_Prompt 1_: According to the passage on unstated expectations between pastors and churches, what were those expectations rooted in?
_Prompt 2_: Please explain, in one to three sentences, why the passage on unstated expectations says there is an "emotional/psychological risk" in naming what is behind a behaviour.

_Text excerpt_:
▼▼▼
I first realized this was a challenge for churches when I began to see the large role expectations played in the relationship between pastors and churches, particularly when stated expectations were not met, but even more so when unstated expectations were not. I discovered that the most vexing situations were about expectations which had never been identified stated or documented, first of all, and that those expectations were rooted in values parishioners or pastors held to that were so ‘normal’ to them that they were invisible to them. Those expectations became the bigger issues in strife between the two parties.

I began to wonder, and still wonder, if there is a way of flushing out those unstated values earlier and then making them part of the record and the call conversation. Some identified actual values may need action to correct or realign them with scripture as well. The greatest difficulty is, first of all, behaviours driven by these values need to be observed and examined, and second, that the naming of what is behind the behaviour is a subjective interpretive task fraught with emotional risk to the subject who took the action. The emotional/psychological risk is in the recognition that often these are values that, for whatever reason, we feel or know at some level we should not have. They are not Politically Correct or not Culturally Correct or not Biblically or Theologically Correct in some way.
▲▲▲
_Data shown_:
▼▼▼
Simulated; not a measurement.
{"formula": "Fe2Al4Si5O18", "space_group": "Cccm", "property": "surface energy and band edges", "of": {"face": "(0 0 1)", "terminations": ["half a plane of O, with 2 O at 0.09 Å beneath it as cut", "half a plane of O, with Al2Si4O6 at 1.32 Å beneath it as cut"]}, "method": {"name": "r²SCAN+U (U = 2.5 eV on Fe) on a slab", "program": "dft"}, "notes": ["The cut leaves half of one plane on each side, and a face that ends in a whole plane can have very different values.", "The cut breaks 4.7 Al–O (1.75 to 1.78 Å), 2.3 Fe–O (2.14 to 2.19 Å) and 2.3 Si–O (1.64 Å) bonds per nm², for the two new faces together.", "The slab's two sides differ, so its energy and stress are their means, and any pair of numbers is in the order of the terminations.", "With a U, the d or f electrons at a face may have several states, and no other was sought.", "The slab is bare and stoichiometric. A learned potential (PET-OMat) chose its cut.", "The remaining notes are on the crystal's structure and ground state.", "In our tests on oxides, the gap in r²SCAN with a U missed measured ones by 0.5 eV on average, and was about as often too wide as too narrow.", "r²SCAN+U can choose the wrong magnetic order, or give one to a crystal that really has none."], "caution": "Some of these results are doubtful; see the notes after them.", "values": {"mean_surface_energy_J_per_m2": null, "ionisation_energy_eV": null, "electron_affinity_eV": null}, "structure": {"cell": {"a": 9.861, "b": 17.274, "c": 9.303}, "sites": [["Fe", "8h", 0, 0.1632, 0.25], ["Al", "8k", 0.25, 0.25, 0.2497], ["Al", "8l", 0.193, 0.0498, 0], ["Si", "4a", 0, 0, 0.25], ["Si", "8l", 0.0793, 0.3097, 0], ["Si", "8l", 0.2334, 0.6346, 0], ["O", "8l", 0.0759, 0.6618, 0], ["O", "8l", 0.1867, 0.3784, 0], ["O", "8l", 0.2488, 0.5435, 0], ["O", "16m", 0.0851, 0.061, 0.1516], ["O", "16m", 0.1041, 0.2553, 0.1421], ["O", "16m", 0.1964, 0.1731, 0.3575]], "relaxed_in": "r²SCAN+U (U = 2.5 eV on Fe)", "starting_structure": "a measured one from the Crystallography Open Database", "slab": {"atoms": 174, "thickness_A": 27.9, "surface_cell": {"a": 9.86, "b": 9.95, "gamma": 60.3}}}, "ground_state": {"method": "r²SCAN+U", "program": "dft", "energy_above_hull_meV_per_atom": 6, "magnetic_order": "antiferromagnetic", "kind_of_order_is_decided_in_this_method": false}, "notes_on_the_results": {"notes": ["Those differ slightly, which adds to the error of any difference between the runs, and can by itself fail a check.", "As cut, the slab has an electric field inside, from a polar cut or from charge that passes between its sides, and it wasn't relaxed. Another termination of this face needn't have one. Such a field tilts a slab's levels, and makes its energy depend on its thickness. Its electrons may also have filled other orbitals than the crystal's, which can itself give a field. So its figures are unreliable, and none is given as a value.", "The remaining notes are on the crystal's structure and ground state.", "The magnetic order is undecided, since the lowest states are too close to rank with confidence.", "The gap depends on the order: in r²SCAN+U and on the same k-points, another state, with a net moment of 4.0 μB per formula unit, has a gap that is 0.16 eV narrower."], "on_the_method": {"known_error": "None applies, since it gives no value."}}, "run_times": {"this_property": ["The learned potential PET-OMat, first guess at the structure, which DFT may not use (58 atoms): 15 s on 4 vCPUs (Intel Xeon).", "The learned potential PET-OMat, screening and relaxations of candidate slabs, 10 runs: from 9 s (at most 96 atoms) to 29 min (at most 200 atoms, 12 faces) on 16 vCPUs, summing to 49 min.", "r²SCAN+U relaxation in a fixed cell, 4 runs (spin-polarised): from 4.2 min (116 atoms, 4 k-points, cell with vacuum, 7 steps) to 6.9 min (58 atoms, 24 k-points, 8 steps) on 16 vCPUs (AMD EPYC), summing to 21 min.", "r²SCAN+U single point, 11 runs (spin-polarised): from 16 s (58 atoms, 3×3×3 k-mesh) to 26 min (174 atoms, 9 k-points, cell with vacuum) on 16 vCPUs (AMD EPYC), summing to 60 min.", "r²SCAN+U single point, 3 runs (174 atoms, 36 k-points, spin-polarised, cell with vacuum): 26 to 59 min each on 32 vCPUs, summing to 2.2 h.", "r²SCAN+U single point, with its SCF unconverged (174 atoms, 9 k-points, spin-polarised, cell with vacuum): 97 min on 32 vCPUs (AMD EPYC).", "r²SCAN+U single point (174 atoms, 9 k-points, spin-polarised, cell with vacuum): 12 h on 32 vCPUs (Intel Xeon).", "r²SCAN+U single point with band energies, 2 runs (58 atoms, bands at 1 k-point, spin-polarised): 16 s (8 k-points) and 26 s (3×3×3 k-mesh) on 16 vCPUs (AMD EPYC).", "HSE06 single point (58 atoms, 8 k-points, spin-polarised): 85 s on 32 vCPUs (AMD EPYC).", "Together these used 537 vCPU-hours.", "These runs were for 5 cuts of its faces together."]}}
▲▲▲
_Answer section 1_: Values held by parishioners or pastors that were so "normal" to them that they were invisible to them.

_Answer section 2_: The risk lies in recognizing that these are often values that, for whatever reason, we feel or know at some level we should not have. They are in some way not Politically Correct, not Culturally Correct, or not Biblically or Theologically Correct.